Hillary Clinton and Harvey Weinstein at the Time 100 cocktail party in New York on April 24, 2012. (Larry Busacca/Getty Images for TIME)

Hillary Clinton said Wednesday that she was “sick,” “shocked” and “appalled” by the allegations of serial sexual harassment and assault against Harvey Weinstein, the disgraced Hollywood mogul and longtime Democratic donor who was friendly with the Clintons.

“I was appalled. It was something that was just intolerable in every way,” she told CNN’s Fareed Zakaria on Wednesday. “And, you know, like so many people who’ve come forward and spoken out, this was a different side of a person who I and many others had known in the past.”

Clinton said that she would have considered Weinstein a friend, but that she didn’t know anything about Weinstein’s alleged misconduct before the revelations in the New York Times last week, followed by a story in the New Yorker magazine and another Times article this week.

“I certainly didn’t, and I don’t know who did,” she told the network. “But I can only speak for myself, and I think speak for many others who knew him primarily through politics.”
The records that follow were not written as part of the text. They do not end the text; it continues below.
Computed values

rev-vdW-DF2 run on MoH2 on Si-terminated hexagonal MoSi2(10-11) (remark: this method missed its lab check; the surface itself rearranges; an adsorbed atom has sunk below the surface) finished: reaction energy for formation from Mo(s) and H2(g) = 0.42 eV
r²SCAN run on In-Ga-Zn oxide (amorphous, 1:1:4 metal atomic ratio), Zn atom (bonded to 4 O; 3.73 Å from the defect) at an O vacancy (charge +2; the missing O was bonded to 1 Ga and 3 Zn; nearest metals Zn at 1.8 Å, Zn at 2.3 Å, Zn at 2.3 Å, Ga at 2.3 Å and Ga at 3.2 Å) (remark: such values missed their lab check; a learned potential made the glass; includes a lasting rearrangement of the glass; the sign means little, as η is near 1) finished: C_Q (e²qQ/h) of ⁶⁷Zn = -21.3 MHz, EFG tensor asymmetry = 0.90
r2SCAN+rVV10 on r2SCAN geometries run on Ir interstitial in a-Al2O3, +1 charge state, average over supercells (remark: not checked against measurements; a learned potential made the glass; a lower path may be missing; a saddle is unconfirmed) finished: barrier for 10 Å migration out of its deepest site = 3.36 eV
B3LYP-D4/C-PCM run on second intermediate in the aqueous cleavage of the Si-N bond of Si(OH)3-NHSi(OH)3 (a cluster model of silicon nitride) by water, 3 further explicit waters, in pure water, associative path; at this point: adduct finished: Si-N bond distance (bond to the leaving group) = 2.076 Å
rev-vdW-DF2 run on atomic O adsorbed on Ni/Si-terminated NiSi(010) (axes b < a < c) finished: smallest bond length between O of the adsorbate and Si of the surface = 1.72 Å
r2SCAN+rVV10 run on bare molybdenum(110), reaction Mo(NtBu)2(NMe2)2 → Mo(NtBu)2(NMe2)* + NMe2* (Mo(NtBu)2(NMe2)2 = bis(tert-butylimido)bis(dimethylamido)molybdenum) at a full inhibitor layer of acetylacetone (enol) (bound by Hacac → C5H7O2* + ½ H2; 3.3 per nm²), less one molecule per cell,, cell footprint 1.54 nm² (remark: not checked against measurements) finished: apparent barrier (transition state vs. separated reactants) = 0.82 eV, reaction barrier from the adsorbed state = 1.78 eV, shift of the transition-state energy by the inhibitor, inhibited less uninhibited surface, each at its best site = 5.47 eV
transition-state theory with Eckart tunneling on PBE0-D3(BJ)//ωB97X-D3(BJ) run on the gas-phase oxidative addition Rh(C2H4)(acac) + CH3CH2I → Rh(C2H4)(C2H5)(acac)I, acac: acetylacetonate (remark: the same calculation in ωB97M-V missed its lab check on rates; overstated, as the saddle lies below the reactants; may be far slower at low pressure; backside and radical paths weren't searched) finished: log10 of the high-pressure-limit rate constant (cm³ molecule⁻¹ s⁻¹) at 100 °C = -11.7, log10 of the high-pressure-limit rate constant (cm³ molecule⁻¹ s⁻¹) at 200 °C = -12.5, log10 of the high-pressure-limit rate constant (cm³ molecule⁻¹ s⁻¹) at 300 °C = -13.1, log10 of the high-pressure-limit rate constant (cm³ molecule⁻¹ s⁻¹) at 400 °C = -13.4
ωB97M-V/SMD//B3LYP-D4 run on second transition state in the aqueous cleavage of the Si-N bond of Si(OH)3-N(SiH3)2 (a cluster model of silicon nitride) by NH2OH (by its O), 3 further explicit waters, etchant at 1 mol/L, associative path; at this point: H transfer finished: Wiberg bond order between the central Si and the leaving N = 0.46, intrinsic atomic orbital (IAO) charge on the Si center = 1.82 e, IAO atomic charge on the departing N atom = -1.22 e
RPBE run on Σ7 (21-30)[0001] symmetric tilt grain boundary in hcp Ru (remark: not checked against measurements) finished: interfacial work of separation = 4.49 J m-2
ωB97X-D3(BJ) run on oxidative addition IrCl(CO)3(g) + H2O(g) → IrH(OH)Cl(CO)3(g) finished: net atomic charge of Ir in the product from Hirshfeld population analysis = 0.18 e
harmonic transition-state theory on rev-vdW-DF2 run on splitting of surface-bound SiH2N(C(CH3)(NCH3))(CH3) into surface-bound SiHN(C(CH3)(NCH3))(CH3) and one hydrogen adatom on the (111) face of copper (remark: this method missed its lab check on barriers) finished: base-10 logarithm of the forward reaction rate constant in s⁻¹ at 200 °C = 8.2, base-10 logarithm of the forward reaction rate constant in s⁻¹ at 300 °C = 9.1, base-10 logarithm of the forward reaction rate constant in s⁻¹ at 400 °C = 9.7, log10 kb (s⁻¹ per site, unit coverages) at 300 °C = 11.1
r²SCAN run on amorphous oxide of Ga and Zn in the atomic ratio 5:1, O atom (bonded to 2 Ga; 2.74 Å from the defect) at interstitial H (charge -1; as H on metal; nearest metals Ga at 1.6 Å, Ga at 2.5 Å, Ga at 2.8 Å, Ga at 3.0 Å and Ga at 3.3 Å) (remark: such values missed their lab check; a learned potential made the glass; usually not the lowest form at this charge; the sign means little, as η is near 1) finished: nuclear quadrupole coupling constant C_Q of ¹⁷O = -5.26 MHz, EFG tensor asymmetry = 0.92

Democrats in recent days have come under fire for being recipients of Weinstein’s political contributions, with Republicans immediately demanding that they return money from the movie producer.

Kellyanne Conway, a White House counselor, lambasted Clinton for her delay in condemning Weinstein, while CNN’s Wolf Blitzer and Republican National Committee Chairwoman Ronna Romney McDaniel said that Clinton’s “silence is deafening.”

Clinton issued a statement via her spokesman on Tuesday, five days after the story first broke, saying that she was “shocked and appalled by the revelations about Harvey Weinstein.”

Clinton said Wednesday that she would give away Weinstein’s contributions.

“I give 10 percent of my income to charity every year. This will be part of that,” Clinton said. “There’s no — there’s no doubt about it.”

Weinstein and his family have given more than $1.4 million in political contributions to the Democratic Party since 1992, including $10,000 to Barack Obama, and $46,350 to Clinton and HILLPAC, a political action committee that she used to support other Democrats while she was a senator.

In response to the Republicans’ criticisms, several Democrats — including Sens. Patrick J. Leahy (D-Vt.), Martin Heinrich (D-N.M.), Richard Blumenthal (D-Conn.) and Elizabeth Warren (D-Mass.) — have pledged to transfer to charity any money they received in donations from Weinstein.

The Democratic Congressional Campaign Committee announced Tuesday that it, too, would give away to charity all donations from Weinstein.

Some of the highest-profile Democrats have publicly denounced Weinstein.

On Tuesday, former president Barack Obama issued a statement saying that he and Michelle are “disgusted” by the reports about Weinstein.

On Wednesday, former vice president Joe Biden joined the chorus of condemnation, calling Weinstein’s behavior “disgusting, immoral, and inexcusable.”

In her CNN interview, Clinton praised the bravery of women who have come forward to speak out against Weinstein, accusing him of making unwanted sexual advances.

“The courage of these women coming forward now is really important because it can’t just end with one person’s disgraceful behavior and the consequences that he is now facing,” Clinton said. “This has to be a wake-up call and shine a bright spotlight on anything like this behavior anywhere, at any time.”

In the days since the allegations against Weinstein were first publicized, the Hollywood producer has been fired as co-chairman of the Weinstein Co., which he co-founded with his brother. On Tuesday, his wife of 10 years, Georgina Chapman, announced that she was leaving him. While Weinstein initially apologized for his behavior, he has also “unequivocally denied” any allegations of nonconsensual sex, spokeswoman Sallie Hofmeister said in a statement to The Post.